What you will do:
Each record beneath this line is to be copied exactly.

Recorded information:
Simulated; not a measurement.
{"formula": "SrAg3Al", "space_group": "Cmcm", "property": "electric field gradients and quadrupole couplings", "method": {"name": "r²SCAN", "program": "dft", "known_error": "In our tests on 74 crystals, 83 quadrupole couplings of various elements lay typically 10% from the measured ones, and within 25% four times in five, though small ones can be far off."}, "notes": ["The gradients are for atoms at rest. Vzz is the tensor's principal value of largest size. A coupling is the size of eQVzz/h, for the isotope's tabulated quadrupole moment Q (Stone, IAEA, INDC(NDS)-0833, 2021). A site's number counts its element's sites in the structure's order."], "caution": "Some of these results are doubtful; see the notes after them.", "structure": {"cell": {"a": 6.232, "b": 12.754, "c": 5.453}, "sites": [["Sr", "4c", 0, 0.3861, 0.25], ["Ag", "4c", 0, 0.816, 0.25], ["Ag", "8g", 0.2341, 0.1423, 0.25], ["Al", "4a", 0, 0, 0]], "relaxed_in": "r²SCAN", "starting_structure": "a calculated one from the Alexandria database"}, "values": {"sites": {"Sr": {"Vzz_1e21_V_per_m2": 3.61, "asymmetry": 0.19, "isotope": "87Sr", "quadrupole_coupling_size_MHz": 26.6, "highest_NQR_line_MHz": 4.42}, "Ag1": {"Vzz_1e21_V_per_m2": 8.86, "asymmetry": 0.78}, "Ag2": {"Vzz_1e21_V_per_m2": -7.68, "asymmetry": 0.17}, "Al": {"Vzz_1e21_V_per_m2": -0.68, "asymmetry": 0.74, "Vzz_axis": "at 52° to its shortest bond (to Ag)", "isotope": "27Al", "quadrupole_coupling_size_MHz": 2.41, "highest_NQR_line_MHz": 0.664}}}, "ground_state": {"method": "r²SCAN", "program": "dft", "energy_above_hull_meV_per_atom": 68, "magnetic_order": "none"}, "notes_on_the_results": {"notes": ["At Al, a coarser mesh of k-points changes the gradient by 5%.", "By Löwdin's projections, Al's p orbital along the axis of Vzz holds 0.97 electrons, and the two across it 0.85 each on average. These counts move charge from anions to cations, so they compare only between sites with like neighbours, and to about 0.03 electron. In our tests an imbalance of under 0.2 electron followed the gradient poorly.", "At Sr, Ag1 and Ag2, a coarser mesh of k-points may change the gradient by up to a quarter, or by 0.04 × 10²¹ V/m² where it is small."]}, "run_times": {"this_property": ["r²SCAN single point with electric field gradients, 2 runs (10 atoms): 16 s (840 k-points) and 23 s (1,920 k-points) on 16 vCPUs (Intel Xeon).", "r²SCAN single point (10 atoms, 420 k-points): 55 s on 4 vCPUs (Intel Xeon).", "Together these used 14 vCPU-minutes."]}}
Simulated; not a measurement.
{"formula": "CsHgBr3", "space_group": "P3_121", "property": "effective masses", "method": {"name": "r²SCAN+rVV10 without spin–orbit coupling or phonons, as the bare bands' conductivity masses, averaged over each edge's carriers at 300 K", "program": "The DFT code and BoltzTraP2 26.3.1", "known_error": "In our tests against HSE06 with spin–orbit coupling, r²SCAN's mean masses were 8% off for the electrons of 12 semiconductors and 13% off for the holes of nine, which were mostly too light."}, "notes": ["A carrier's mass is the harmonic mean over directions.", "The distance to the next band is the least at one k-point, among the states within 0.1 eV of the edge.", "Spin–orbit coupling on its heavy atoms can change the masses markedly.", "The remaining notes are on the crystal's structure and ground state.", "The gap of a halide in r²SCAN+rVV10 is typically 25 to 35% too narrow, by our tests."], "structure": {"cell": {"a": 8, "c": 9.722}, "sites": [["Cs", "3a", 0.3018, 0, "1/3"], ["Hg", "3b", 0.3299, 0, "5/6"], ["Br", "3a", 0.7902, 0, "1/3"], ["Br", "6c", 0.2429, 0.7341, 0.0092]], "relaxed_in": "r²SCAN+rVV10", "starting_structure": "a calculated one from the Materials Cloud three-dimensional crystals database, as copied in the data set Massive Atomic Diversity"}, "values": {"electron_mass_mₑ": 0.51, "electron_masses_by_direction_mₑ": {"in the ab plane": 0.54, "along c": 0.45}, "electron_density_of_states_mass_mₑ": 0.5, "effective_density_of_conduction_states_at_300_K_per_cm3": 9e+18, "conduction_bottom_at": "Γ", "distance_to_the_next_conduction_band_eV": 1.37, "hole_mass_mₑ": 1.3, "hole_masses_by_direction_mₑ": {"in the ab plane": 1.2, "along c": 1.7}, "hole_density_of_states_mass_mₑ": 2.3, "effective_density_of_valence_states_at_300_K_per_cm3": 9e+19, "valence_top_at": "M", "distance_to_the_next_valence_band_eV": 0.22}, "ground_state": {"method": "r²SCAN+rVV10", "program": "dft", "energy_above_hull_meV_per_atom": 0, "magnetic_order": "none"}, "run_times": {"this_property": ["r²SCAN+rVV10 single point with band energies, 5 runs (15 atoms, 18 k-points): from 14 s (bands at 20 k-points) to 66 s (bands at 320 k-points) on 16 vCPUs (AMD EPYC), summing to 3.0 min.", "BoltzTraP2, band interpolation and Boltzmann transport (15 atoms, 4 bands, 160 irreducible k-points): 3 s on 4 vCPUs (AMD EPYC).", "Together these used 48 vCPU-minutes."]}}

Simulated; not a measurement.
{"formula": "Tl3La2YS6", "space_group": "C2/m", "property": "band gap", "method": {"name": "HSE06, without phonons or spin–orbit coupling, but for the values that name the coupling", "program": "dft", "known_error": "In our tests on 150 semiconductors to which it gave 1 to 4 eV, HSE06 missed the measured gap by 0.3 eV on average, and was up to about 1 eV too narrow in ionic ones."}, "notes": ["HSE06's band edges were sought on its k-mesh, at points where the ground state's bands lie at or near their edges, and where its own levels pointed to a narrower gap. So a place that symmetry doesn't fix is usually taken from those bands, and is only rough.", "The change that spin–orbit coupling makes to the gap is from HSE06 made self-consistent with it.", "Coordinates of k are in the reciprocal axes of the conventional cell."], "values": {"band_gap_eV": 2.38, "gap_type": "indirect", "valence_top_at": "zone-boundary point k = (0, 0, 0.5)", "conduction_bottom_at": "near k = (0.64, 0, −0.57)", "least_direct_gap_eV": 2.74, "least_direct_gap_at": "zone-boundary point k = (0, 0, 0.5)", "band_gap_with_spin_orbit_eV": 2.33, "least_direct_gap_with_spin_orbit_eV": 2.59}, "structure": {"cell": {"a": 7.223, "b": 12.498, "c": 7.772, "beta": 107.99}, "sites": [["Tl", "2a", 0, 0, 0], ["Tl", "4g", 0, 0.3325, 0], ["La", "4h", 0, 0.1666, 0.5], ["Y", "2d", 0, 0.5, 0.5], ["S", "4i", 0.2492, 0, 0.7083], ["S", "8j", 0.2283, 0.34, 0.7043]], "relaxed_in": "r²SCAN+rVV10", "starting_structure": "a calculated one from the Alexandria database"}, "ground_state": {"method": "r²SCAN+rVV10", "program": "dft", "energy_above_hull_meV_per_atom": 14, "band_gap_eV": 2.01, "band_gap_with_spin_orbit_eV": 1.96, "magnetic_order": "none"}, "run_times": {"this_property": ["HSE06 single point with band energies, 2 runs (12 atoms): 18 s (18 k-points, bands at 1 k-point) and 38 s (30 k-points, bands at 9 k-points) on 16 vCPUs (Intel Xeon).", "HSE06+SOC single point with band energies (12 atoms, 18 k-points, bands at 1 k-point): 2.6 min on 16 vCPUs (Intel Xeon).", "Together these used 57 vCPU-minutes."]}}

Exercise answer:
Simulated; not a measurement.
{"formula": "SrAg3Al", "space_group": "Cmcm", "property": "electric field gradients and quadrupole couplings", "method": {"name": "r²SCAN", "program": "dft", "known_error": "In our tests on 74 crystals, 83 quadrupole couplings of various elements lay typically 10% from the measured ones, and within 25% four times in five, though small ones can be far off."}, "notes": ["The gradients are for atoms at rest. Vzz is the tensor's principal value of largest size. A coupling is the size of eQVzz/h, for the isotope's tabulated quadrupole moment Q (Stone, IAEA, INDC(NDS)-0833, 2021). A site's number counts its element's sites in the structure's order."], "caution": "Some of these results are doubtful; see the notes after them.", "structure": {"cell": {"a": 6.232, "b": 12.754, "c": 5.453}, "sites": [["Sr", "4c", 0, 0.3861, 0.25], ["Ag", "4c", 0, 0.816, 0.25], ["Ag", "8g", 0.2341, 0.1423, 0.25], ["Al", "4a", 0, 0, 0]], "relaxed_in": "r²SCAN", "starting_structure": "a calculated one from the Alexandria database"}, "values": {"sites": {"Sr": {"Vzz_1e21_V_per_m2": 3.61, "asymmetry": 0.19, "isotope": "87Sr", "quadrupole_coupling_size_MHz": 26.6, "highest_NQR_line_MHz": 4.42}, "Ag1": {"Vzz_1e21_V_per_m2": 8.86, "asymmetry": 0.78}, "Ag2": {"Vzz_1e21_V_per_m2": -7.68, "asymmetry": 0.17}, "Al": {"Vzz_1e21_V_per_m2": -0.68, "asymmetry": 0.74, "Vzz_axis": "at 52° to its shortest bond (to Ag)", "isotope": "27Al", "quadrupole_coupling_size_MHz": 2.41, "highest_NQR_line_MHz": 0.664}}}, "ground_state": {"method": "r²SCAN", "program": "dft", "energy_above_hull_meV_per_atom": 68, "magnetic_order": "none"}, "notes_on_the_results": {"notes": ["At Al, a coarser mesh of k-points changes the gradient by 5%.", "By Löwdin's projections, Al's p orbital along the axis of Vzz holds 0.97 electrons, and the two across it 0.85 each on average. These counts move charge from anions to cations, so they compare only between sites with like neighbours, and to about 0.03 electron. In our tests an imbalance of under 0.2 electron followed the gradient poorly.", "At Sr, Ag1 and Ag2, a coarser mesh of k-points may change the gradient by up to a quarter, or by 0.04 × 10²¹ V/m² where it is small."]}, "run_times": {"this_property": ["r²SCAN single point with electric field gradients, 2 runs (10 atoms): 16 s (840 k-points) and 23 s (1,920 k-points) on 16 vCPUs (Intel Xeon).", "r²SCAN single point (10 atoms, 420 k-points): 55 s on 4 vCPUs (Intel Xeon).", "Together these used 14 vCPU-minutes."]}}
Simulated; not a measurement.
{"formula": "CsHgBr3", "space_group": "P3_121", "property": "effective masses", "method": {"name": "r²SCAN+rVV10 without spin–orbit coupling or phonons, as the bare bands' conductivity masses, averaged over each edge's carriers at 300 K", "program": "The DFT code and BoltzTraP2 26.3.1", "known_error": "In our tests against HSE06 with spin–orbit coupling, r²SCAN's mean masses were 8% off for the electrons of 12 semiconductors and 13% off for the holes of nine, which were mostly too light."}, "notes": ["A carrier's mass is the harmonic mean over directions.", "The distance to the next band is the least at one k-point, among the states within 0.1 eV of the edge.", "Spin–orbit coupling on its heavy atoms can change the masses markedly.", "The remaining notes are on the crystal's structure and ground state.", "The gap of a halide in r²SCAN+rVV10 is typically 25 to 35% too narrow, by our tests."], "structure": {"cell": {"a": 8, "c": 9.722}, "sites": [["Cs", "3a", 0.3018, 0, "1/3"], ["Hg", "3b", 0.3299, 0, "5/6"], ["Br", "3a", 0.7902, 0, "1/3"], ["Br", "6c", 0.2429, 0.7341, 0.0092]], "relaxed_in": "r²SCAN+rVV10", "starting_structure": "a calculated one from the Materials Cloud three-dimensional crystals database, as copied in the data set Massive Atomic Diversity"}, "values": {"electron_mass_mₑ": 0.51, "electron_masses_by_direction_mₑ": {"in the ab plane": 0.54, "along c": 0.45}, "electron_density_of_states_mass_mₑ": 0.5, "effective_density_of_conduction_states_at_300_K_per_cm3": 9e+18, "conduction_bottom_at": "Γ", "distance_to_the_next_conduction_band_eV": 1.37, "hole_mass_mₑ": 1.3, "hole_masses_by_direction_mₑ": {"in the ab plane": 1.2, "along c": 1.7}, "hole_density_of_states_mass_mₑ": 2.3, "effective_density_of_valence_states_at_300_K_per_cm3": 9e+19, "valence_top_at": "M", "distance_to_the_next_valence_band_eV": 0.22}, "ground_state": {"method": "r²SCAN+rVV10", "program": "dft", "energy_above_hull_meV_per_atom": 0, "magnetic_order": "none"}, "run_times": {"this_property": ["r²SCAN+rVV10 single point with band energies, 5 runs (15 atoms, 18 k-points): from 14 s (bands at 20 k-points) to 66 s (bands at 320 k-points) on 16 vCPUs (AMD EPYC), summing to 3.0 min.", "BoltzTraP2, band interpolation and Boltzmann transport (15 atoms, 4 bands, 160 irreducible k-points): 3 s on 4 vCPUs (AMD EPYC).", "Together these used 48 vCPU-minutes."]}}

Simulated; not a measurement.
{"formula": "Tl3La2YS6", "space_group": "C2/m", "property": "band gap", "method": {"name": "HSE06, without phonons or spin–orbit coupling, but for the values that name the coupling", "program": "dft", "known_error": "In our tests on 150 semiconductors to which it gave 1 to 4 eV, HSE06 missed the measured gap by 0.3 eV on average, and was up to about 1 eV too narrow in ionic ones."}, "notes": ["HSE06's band edges were sought on its k-mesh, at points where the ground state's bands lie at or near their edges, and where its own levels pointed to a narrower gap. So a place that symmetry doesn't fix is usually taken from those bands, and is only rough.", "The change that spin–orbit coupling makes to the gap is from HSE06 made self-consistent with it.", "Coordinates of k are in the reciprocal axes of the conventional cell."], "values": {"band_gap_eV": 2.38, "gap_type": "indirect", "valence_top_at": "zone-boundary point k = (0, 0, 0.5)", "conduction_bottom_at": "near k = (0.64, 0, −0.57)", "least_direct_gap_eV": 2.74, "least_direct_gap_at": "zone-boundary point k = (0, 0, 0.5)", "band_gap_with_spin_orbit_eV": 2.33, "least_direct_gap_with_spin_orbit_eV": 2.59}, "structure": {"cell": {"a": 7.223, "b": 12.498, "c": 7.772, "beta": 107.99}, "sites": [["Tl", "2a", 0, 0, 0], ["Tl", "4g", 0, 0.3325, 0], ["La", "4h", 0, 0.1666, 0.5], ["Y", "2d", 0, 0.5, 0.5], ["S", "4i", 0.2492, 0, 0.7083], ["S", "8j", 0.2283, 0.34, 0.7043]], "relaxed_in": "r²SCAN+rVV10", "starting_structure": "a calculated one from the Alexandria database"}, "ground_state": {"method": "r²SCAN+rVV10", "program": "dft", "energy_above_hull_meV_per_atom": 14, "band_gap_eV": 2.01, "band_gap_with_spin_orbit_eV": 1.96, "magnetic_order": "none"}, "run_times": {"this_property": ["HSE06 single point with band energies, 2 runs (12 atoms): 18 s (18 k-points, bands at 1 k-point) and 38 s (30 k-points, bands at 9 k-points) on 16 vCPUs (Intel Xeon).", "HSE06+SOC single point with band energies (12 atoms, 18 k-points, bands at 1 k-point): 2.6 min on 16 vCPUs (Intel Xeon).", "Together these used 57 vCPU-minutes."]}}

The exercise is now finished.